→ TASK STATEMENT
Only the lines from the one containing "We ran optB86b-vdW" through the one containing "K is 42 GPa." should be printed, exactly as they appear below, with both ends included.

→ DATA IN THIS EXERCISE
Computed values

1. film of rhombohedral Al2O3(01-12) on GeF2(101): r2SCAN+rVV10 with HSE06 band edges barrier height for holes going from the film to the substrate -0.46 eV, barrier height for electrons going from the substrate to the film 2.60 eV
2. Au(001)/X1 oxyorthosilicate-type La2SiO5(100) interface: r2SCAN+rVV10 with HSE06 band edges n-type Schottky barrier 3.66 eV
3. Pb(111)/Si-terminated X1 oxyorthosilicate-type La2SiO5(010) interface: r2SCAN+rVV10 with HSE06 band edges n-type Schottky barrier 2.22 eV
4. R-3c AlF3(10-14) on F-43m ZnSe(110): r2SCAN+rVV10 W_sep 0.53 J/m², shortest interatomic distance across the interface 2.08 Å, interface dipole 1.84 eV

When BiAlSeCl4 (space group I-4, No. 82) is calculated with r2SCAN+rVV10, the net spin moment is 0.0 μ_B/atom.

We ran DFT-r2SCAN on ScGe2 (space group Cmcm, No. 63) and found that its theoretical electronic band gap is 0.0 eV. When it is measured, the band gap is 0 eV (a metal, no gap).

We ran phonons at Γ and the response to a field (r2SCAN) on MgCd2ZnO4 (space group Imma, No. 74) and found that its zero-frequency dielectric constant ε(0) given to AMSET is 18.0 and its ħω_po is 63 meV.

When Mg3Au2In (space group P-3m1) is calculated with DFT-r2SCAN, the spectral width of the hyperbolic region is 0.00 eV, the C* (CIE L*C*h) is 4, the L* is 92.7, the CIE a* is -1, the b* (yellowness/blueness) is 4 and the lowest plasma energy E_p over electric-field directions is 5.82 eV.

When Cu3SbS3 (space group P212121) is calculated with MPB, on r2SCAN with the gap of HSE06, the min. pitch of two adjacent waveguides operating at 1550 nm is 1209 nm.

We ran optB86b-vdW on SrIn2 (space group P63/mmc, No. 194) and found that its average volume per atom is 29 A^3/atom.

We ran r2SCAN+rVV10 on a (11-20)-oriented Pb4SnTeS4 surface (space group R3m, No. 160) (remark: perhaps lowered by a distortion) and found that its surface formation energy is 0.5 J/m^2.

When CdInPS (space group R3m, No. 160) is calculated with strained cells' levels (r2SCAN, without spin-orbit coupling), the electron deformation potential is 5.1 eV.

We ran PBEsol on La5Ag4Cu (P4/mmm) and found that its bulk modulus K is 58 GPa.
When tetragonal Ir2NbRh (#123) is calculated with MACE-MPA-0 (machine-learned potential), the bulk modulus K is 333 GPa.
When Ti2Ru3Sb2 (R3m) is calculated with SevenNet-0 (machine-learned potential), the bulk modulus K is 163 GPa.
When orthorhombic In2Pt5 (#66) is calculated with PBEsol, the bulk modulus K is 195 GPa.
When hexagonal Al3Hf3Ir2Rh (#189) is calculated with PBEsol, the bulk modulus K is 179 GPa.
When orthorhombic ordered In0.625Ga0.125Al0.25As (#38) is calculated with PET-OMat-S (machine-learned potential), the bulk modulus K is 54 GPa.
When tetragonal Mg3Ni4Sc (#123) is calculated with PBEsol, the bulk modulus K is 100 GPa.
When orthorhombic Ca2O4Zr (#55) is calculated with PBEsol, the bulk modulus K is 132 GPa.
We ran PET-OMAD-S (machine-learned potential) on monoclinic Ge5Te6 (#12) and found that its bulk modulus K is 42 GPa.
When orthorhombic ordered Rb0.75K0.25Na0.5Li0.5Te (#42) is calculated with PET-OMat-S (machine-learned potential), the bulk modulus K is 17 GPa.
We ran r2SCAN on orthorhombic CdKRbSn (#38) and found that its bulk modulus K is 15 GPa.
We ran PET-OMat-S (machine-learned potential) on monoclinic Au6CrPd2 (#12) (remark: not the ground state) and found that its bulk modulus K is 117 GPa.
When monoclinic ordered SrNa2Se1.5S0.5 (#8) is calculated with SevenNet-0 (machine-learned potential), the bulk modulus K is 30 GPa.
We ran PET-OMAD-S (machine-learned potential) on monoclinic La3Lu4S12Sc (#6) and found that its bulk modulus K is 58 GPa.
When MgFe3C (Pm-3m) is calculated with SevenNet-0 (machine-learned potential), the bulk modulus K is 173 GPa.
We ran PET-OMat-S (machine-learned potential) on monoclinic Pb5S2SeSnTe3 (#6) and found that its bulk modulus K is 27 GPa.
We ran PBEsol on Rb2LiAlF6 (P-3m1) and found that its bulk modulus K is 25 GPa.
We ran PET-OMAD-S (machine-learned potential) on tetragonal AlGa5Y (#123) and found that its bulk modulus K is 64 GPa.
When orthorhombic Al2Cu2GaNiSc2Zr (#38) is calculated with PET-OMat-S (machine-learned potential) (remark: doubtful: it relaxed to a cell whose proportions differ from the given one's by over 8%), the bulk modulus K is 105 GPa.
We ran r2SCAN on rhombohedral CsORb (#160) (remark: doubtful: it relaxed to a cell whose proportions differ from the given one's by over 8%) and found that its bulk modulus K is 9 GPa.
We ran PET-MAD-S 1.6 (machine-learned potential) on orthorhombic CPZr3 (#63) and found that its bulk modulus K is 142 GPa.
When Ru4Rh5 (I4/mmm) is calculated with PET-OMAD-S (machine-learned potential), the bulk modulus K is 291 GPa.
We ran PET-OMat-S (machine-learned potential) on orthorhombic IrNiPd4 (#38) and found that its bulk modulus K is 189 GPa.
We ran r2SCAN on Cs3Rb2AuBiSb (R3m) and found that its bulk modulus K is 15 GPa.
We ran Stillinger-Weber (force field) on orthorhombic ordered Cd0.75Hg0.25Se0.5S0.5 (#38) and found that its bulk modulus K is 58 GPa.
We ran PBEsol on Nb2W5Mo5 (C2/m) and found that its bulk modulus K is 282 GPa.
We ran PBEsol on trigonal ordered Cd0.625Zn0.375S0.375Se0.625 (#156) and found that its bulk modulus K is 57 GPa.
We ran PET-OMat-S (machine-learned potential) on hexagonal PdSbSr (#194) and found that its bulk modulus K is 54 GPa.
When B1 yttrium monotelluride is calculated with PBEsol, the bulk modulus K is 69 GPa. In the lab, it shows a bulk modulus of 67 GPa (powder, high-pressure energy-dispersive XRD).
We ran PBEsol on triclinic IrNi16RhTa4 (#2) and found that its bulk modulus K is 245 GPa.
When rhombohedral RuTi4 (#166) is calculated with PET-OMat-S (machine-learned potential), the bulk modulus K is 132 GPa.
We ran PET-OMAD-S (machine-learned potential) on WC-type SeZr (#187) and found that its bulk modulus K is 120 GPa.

→ TASK RESULT
We ran optB86b-vdW on SrIn2 (space group P63/mmc, No. 194) and found that its average volume per atom is 29 A^3/atom.

We ran r2SCAN+rVV10 on a (11-20)-oriented Pb4SnTeS4 surface (space group R3m, No. 160) (remark: perhaps lowered by a distortion) and found that its surface formation energy is 0.5 J/m^2.

When CdInPS (space group R3m, No. 160) is calculated with strained cells' levels (r2SCAN, without spin-orbit coupling), the electron deformation potential is 5.1 eV.

We ran PBEsol on La5Ag4Cu (P4/mmm) and found that its bulk modulus K is 58 GPa.
When tetragonal Ir2NbRh (#123) is calculated with MACE-MPA-0 (machine-learned potential), the bulk modulus K is 333 GPa.
When Ti2Ru3Sb2 (R3m) is calculated with SevenNet-0 (machine-learned potential), the bulk modulus K is 163 GPa.
When orthorhombic In2Pt5 (#66) is calculated with PBEsol, the bulk modulus K is 195 GPa.
When hexagonal Al3Hf3Ir2Rh (#189) is calculated with PBEsol, the bulk modulus K is 179 GPa.
When orthorhombic ordered In0.625Ga0.125Al0.25As (#38) is calculated with PET-OMat-S (machine-learned potential), the bulk modulus K is 54 GPa.
When tetragonal Mg3Ni4Sc (#123) is calculated with PBEsol, the bulk modulus K is 100 GPa.
When orthorhombic Ca2O4Zr (#55) is calculated with PBEsol, the bulk modulus K is 132 GPa.
We ran PET-OMAD-S (machine-learned potential) on monoclinic Ge5Te6 (#12) and found that its bulk modulus K is 42 GPa.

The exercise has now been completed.